In December, HSBC agreed to pay US$1.92 billion to settle US probes of money laundering in the largest such accord ever, while Standard Chartered Bank agreed to pay US$327 million in fines after regulators alleged it violated US sanctions with Iran.
In contrast, BEA, controlled by the family of BEA’s chairman and chief executive, David Li Kwok-po has sailed through the past year, largely unscathed, although it did raise HK$3.3 billion in extra capital by issuing 111.6 million new shares to Sumitomo Mitsui Banking.
That issue diluted some existing shareholders’ holdings, and protected the Li family’s control of BEA, an investment banker in Hong Kong said at the time.

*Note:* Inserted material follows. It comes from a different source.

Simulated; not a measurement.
{"formula": "Na3MnCr3S8", "space_group": "R-3m", "property": "refractive index and optical absorption", "method": {"name": "r²SCAN by independent particles, moved to HSE06's gap, without excitons, local fields, phonons or spin–orbit coupling", "program": "dft", "known_error": "We have no test on magnets, and in our tests on 54 other crystals with direct gaps over 1.2 eV, it missed the refractive index measured below the gap by 3% on average."}, "notes": ["In a magnet one shift for all transitions is crude, and those within an ion's own shell, which colour many such crystals, are missing.", "HSE06 can open a false gap in a magnetic chalcogenide, pnictide or intermetallic compound of V, Cr, Fe, Co or Ni that is really a metal, or make a real gap far too wide: in one of our tests three times the measured one.", "The onsets share the error of HSE06's gap. In our tests on 44 magnetic insulators of 3d metals, HSE06 missed the measured gap, mostly an edge of absorption, by 0.7 eV on average, and was usually too wide.", "Coordinates of k are in the reciprocal axes of the conventional cell.", "The remaining notes are on the crystal's structure and ground state.", "r²SCAN can choose the wrong magnetic order, or give one to a crystal that really has none."], "caution": "Some of these results are doubtful; see the notes after them.", "structure": {"cell": {"a": 7.044, "c": 19.684}, "sites": [["Na", "9d", 0.5, 0, 0.5], ["Mn", "3a", 0, 0, 0], ["Cr", "9e", 0.5, 0, 0], ["S", "6c", 0, 0, 0.2666], ["S", "18h", 0.1645, 0.8355, 0.0653]], "relaxed_in": "r²SCAN", "starting_structure": "a calculated one from the Alexandria database"}, "values": {"refractive_index_at_long_wavelengths": 2.77, "electronic_permittivity": 7.68, "refractive_index_at_589_nm": 3.12, "refractive_index_at_589_nm_by_polarisation": {"across c": 3.31, "along c": 2.7}, "birefringence_at_long_wavelengths": 0.419, "birefringence_at_589_nm": 0.618, "abbe_number": null, "onset_of_direct_absorption_at_1_per_μm_eV": 1.45, "onset_above_band_gap_eV": 0.62, "onset_of_direct_absorption_at_10_per_μm_eV": 2.15, "direct_absorption_at_589_nm_per_μm": 8.7, "efficiency_of_an_ideal_solar_cell_0.5_μm_thick_by_direct_absorption_percent": 15.1}, "ground_state": {"method": "r²SCAN", "program": "dft", "energy_above_hull_meV_per_atom": 0, "magnetic_order": "ferromagnetic", "kind_of_order_is_decided_in_this_method": false}, "notes_on_the_results": {"notes": ["Every transition is moved up by 0.59 eV, which makes the least direct gap 1.40 eV, as in HSE06. The band gap in HSE06 is 0.83 eV, and without phonons nothing is absorbed between the two.", "The transition across r²SCAN's least direct gap, at the zone-boundary point k = (0, 0.5, 1), is weak: its Kane energy 2|p|²/m is 0.15 eV, as a mean over polarisations (0.01 across c and 0.44 along c). The first transition at that point whose mean Kane energy is 1 eV or more lies 1.91 eV higher.", "The polarisations' onsets lie close together: their spread, from where one reaches 1 per μm to where all do, is 0.08 eV.", "Up to 8 eV, the mean ε₂, smoothed by 0.1 eV, has peaks of 3.7 at 2.3 eV, 8.9 at 3.4 eV and 8.2 at 5.0 eV.", "Light of 589 nm lies above the direct gap, so the index there is the real part of a complex one, which we haven't tested and which can change fast with the wavelength. The mean index rises by 0.0654 from 656 to 486 nm, for an Abbe number of 32.6, which doesn't count, since the crystal absorbs at or near those wavelengths.", "Sunlight (AM1.5G) offers 53.0 mA/cm² above the band gap of 0.83 eV, of which a film 500 nm thick on a mirror, with no reflection at its front, absorbs 31.1 by direct transitions. With only the radiative loss of a perfect absorber with that gap, a film's efficiency would be 15.1%. With so indirect a gap a real film also absorbs with a phonon's help, as silicon does, and could be far more efficient.", "The remaining notes are on the crystal's structure and ground state.", "The magnetic order is undecided, since the lowest states are too close to rank with confidence.", "The gap depends on the order: in r²SCAN and on the same k-points, another state, with opposed spins and no net moment, has a gap that is 0.21 eV wider.", "Without a U, the gap in r²SCAN of a compound with moments on an open d shell can be several times too narrow."]}, "run_times": {"this_property": ["HSE06 single point with band energies, 2 runs (15 atoms, 3×3×3 k-mesh, bands at 4 k-points, spin-polarised): 67 to 71 s each on 16 vCPUs (Intel Xeon).", "PBEsol+U single point, 6 runs (15 atoms, 2×2×2 k-mesh, spin-polarised): 9 to 12 s each on 4 vCPUs (Intel Xeon), summing to 67 s.", "PBEsol+U search for the lowest filling of the orbitals (15 atoms, 2×2×2 k-mesh, spin-polarised, light settings): 14 s on 4 vCPUs (Intel Xeon).", "r²SCAN single point with independent-particle optics (15 atoms, 200 k-points, 148 bands, k·p interpolation between the k-points, spin-polarised): 59 s on 16 vCPUs (Intel Xeon).", "r²SCAN single point with independent-particle optics (15 atoms, 200 k-points, 1 k-point for the optics, 41 empty bands, spin-polarised): 36 s on 16 vCPUs (Intel Xeon).", "Together these used 68 vCPU-minutes."]}}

It also had the effect of keeping Guoco Group at arms length. Guoco is BEA’s second largest shareholder after the Li family.

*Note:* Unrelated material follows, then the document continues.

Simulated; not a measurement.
{"formula": "TeO2", "space_group": "C2", "property": "elastic stiffness", "method": {"name": "r²SCAN, from the stresses under strains of about 1% with the atoms relaxed, at 0 K", "program": "dft", "known_error": "In our tests of r²SCAN on semiconductors and insulators without moments, the bulk modulus was typically 6% from the measured one (167 crystals), and the shear modulus 4%, mostly too high (57)."}, "notes": ["The constants are the independent ones, in Voigt's notation, with x along a and y in the plane of a and b.", "The first three moduli are a polycrystal's, as Hill's means of Reuss's and Voigt's bounds, and they give the sound speeds and the Debye temperature. The hydrostatic bulk modulus is a single crystal's, in the limit of zero pressure. The minimum conductivity is Cahill's estimate of what vibrations alone would carry in the same solid fully disordered, at high temperature, and isn't the crystal's.", "An elastically stable crystal can still have unstable vibrations.", "The values leave out spin–orbit coupling.", "The remaining notes are on the crystal's structure and ground state.", "The gap in r²SCAN is typically 20 to 30% too narrow, by our tests."], "caution": "Some of these results are doubtful; see the notes after them.", "values": {"bulk_modulus_GPa": 29.1, "shear_modulus_GPa": 15.2, "young_modulus_GPa": 38.8, "poisson_ratio": 0.28, "elastically_stable": true, "elastic_constants_GPa": {"C11": 32.0, "C12": 23.1, "C13": 19.4, "C22": 33.3, "C23": 11.4, "C33": 124, "C44": 11.4, "C55": 33.4, "C66": 11.0, "C15": 8.4, "C25": 2.6, "C35": 16.5, "C46": 3.5}, "density_g_per_cm3": 5.55, "hydrostatic_bulk_modulus_GPa": 25.2, "bulk_modulus_bounds_GPa": [25.2, 33.0], "shear_modulus_bounds_GPa": [10.2, 20.2], "universal_anisotropy_index": 5.2, "bulk_over_shear_modulus": 1.92, "young_moduli_along_x_y_z_GPa": [14.0, 16.2, 108], "linear_compressibilities_along_x_y_z_per_TPa": [19.2, 15.7, 4.71], "longitudinal_sound_speed_km_per_s": 2.98, "transverse_sound_speed_km_per_s": 1.65, "mean_sound_speed_km_per_s": 1.84, "debye_temperature_K": 218, "minimum_lattice_thermal_conductivity_W_per_m_K": 0.55}, "measured": ["Measured on TeO2 (P43212): Debye temperature 232 K (calorimetric, specific heat down to 0.06 K).", "Measured on TeO2 (tetragonal): Debye temperature 232 K (single crystal, calorimetric, low-temperature limit, from 0.06-0.28 K heat capacity, relaxation calorimetry).", "Measured on TeO2 (amorphous): Debye temperature 249 K (298 K, from elastic constants, sound velocity).", "Measured on TeO2 (tetragonal, P41212): Poisson's ratio 0.314 (298 K, Hill average from single-crystal constants, ultrasonic pulse).", "Measured on TeO2 (tetragonal, P41212): Poisson's ratio 0.303 (293 K, Hill average from single-crystal constants, ultrasonic pulse).", "Measured on TeO2 (P41212): Young's modulus 45 GPa.", "Measured on TeO2 (amorphous): Young's modulus 50.7 GPa (298 K, ultrasonic).", "Measured on TeO2 (tetragonal, P41212): bulk modulus 44.92 GPa (293 K, adiabatic, Hill average from single-crystal constants, ultrasonic pulse).", "Measured on TeO2 (paratellurite, P41212): bulk modulus 45 GPa (298 K, adiabatic).", "Measured on TeO2 (paratellurite, P41212): density 5.9 g/cm³ (single crystal, 293 K).", "Measured on TeO2 (paratellurite, P41212): density 6 g/cm³ (293 K).", "Measured on TeO2 (tetragonal, P41212): longitudinal speed of sound 3.472 km/s (293 K, Hill average from single-crystal constants, ultrasonic pulse).", "Measured on TeO2 (tetragonal, P41212): longitudinal speed of sound 3.512 km/s (298 K, Hill average from single-crystal constants, ultrasonic pulse).", "Measured on TeO2 (P43212): mean speed of sound 1.907 km/s (single crystal, 303 K).", "Measured on TeO2 (paratellurite, P41212): shear modulus 20.4 GPa (298 K, isotropic average).", "Measured on TeO2 (tetragonal, P41212): shear modulus 18.99 GPa (298 K, Hill average from single-crystal constants, ultrasonic pulse).", "Measured on TeO2 (P41212): transverse speed of sound 0.617 km/s (slow shear mode).", "Measured on TeO2 (P41212): transverse speed of sound 0.617 km/s (slow shear wave)."], "structure": {"cell": {"a": 7.683, "b": 4.657, "c": 5.363, "beta": 95.55}, "sites": [["Te", "4c", 0.1365, 0, 0.2728], ["O", "2a", 0, 0.7901, 0], ["O", "2b", 0, 0.7952, 0.5], ["O", "4c", 0.1959, 0.214, 0.6871]], "relaxed_in": "r²SCAN", "starting_structure": "a calculated one from the Alexandria database"}, "ground_state": {"method": "r²SCAN", "program": "dft", "energy_above_hull_meV_per_atom": 35, "magnetic_order": "none"}, "notes_on_the_results": {"notes": ["The crystal is so anisotropic that its polycrystal's shear modulus, and what follows from that, is only a rough guide.", "The remaining notes are on the crystal's structure and ground state.", "The crystal lies 35 meV per atom above another structure of this formula, a measured one (COD 1520934) in space group P2_12_12_1.", "Another structure of this formula, a measured one (COD 1530871) in space group P4_32_12, lies 34 meV per atom below the crystal."]}, "run_times": {"this_property": ["r²SCAN relaxation in a fixed cell for the elastic constants, 5 runs (6 atoms, 192 k-points): from 28 s (1 step) to 47 s (6 steps) on 4 vCPUs, summing to 3.5 min.", "r²SCAN relaxation in a fixed cell for the elastic constants, 4 runs (6 atoms, 192 k-points, 6 steps): 12 to 14 s each on 16 vCPUs (AMD EPYC), summing to 51 s.", "Together these used 28 vCPU-minutes."]}}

Louis Tse Ming-kwong, a director of VC Brokerage, said BEA would remain on Guoco’s radar, but Guoco was “a very shrewd investor”, and would not pay too high a price for any acquisition.
“They’ve always been interested in Bank of East Asia because of its network and its potential in China,” Tse told South China Morning Post, noting that the bank’s early move into China gave it an edge.
“David Li is very, very smart. He brought the bank into China long before the others and the bank is now benefiting,” Tse said
In terms of its effect on earnings, the share issue diluted earnings by five per cent, but raised capital ratios by 75 basis points (0.75 percentage point), and probably eroded the bank’s return on equity (ROE) going forward by 40 basis points, according to Adam Chan, a banking analyst with CCB International Securities.
Steven Chan, who follows the bank for Citic Securities International, said BEA’s mainland operations have benefited from interest rate cuts in China, but its overall net interest margin (NIM) will only improve “minimally”.
Chan also expected its non-performing loans in China to rise slightly, although it would still be relatively low. Last year’s share placement should lift its core tier-one ratio to more than 10 per cent.While BEA had benefited from blazing a trail into China, “by the same token, they’ve got quite a bit of non-performing loans in China,” Tse said.
“Will they suffer like the other China banks? That’s the big question. That also determines their profit,” Tse said.
BEA’s net interest margin would remain stable at 1.63 per cent for 2012, the same as first half last year, Chan said.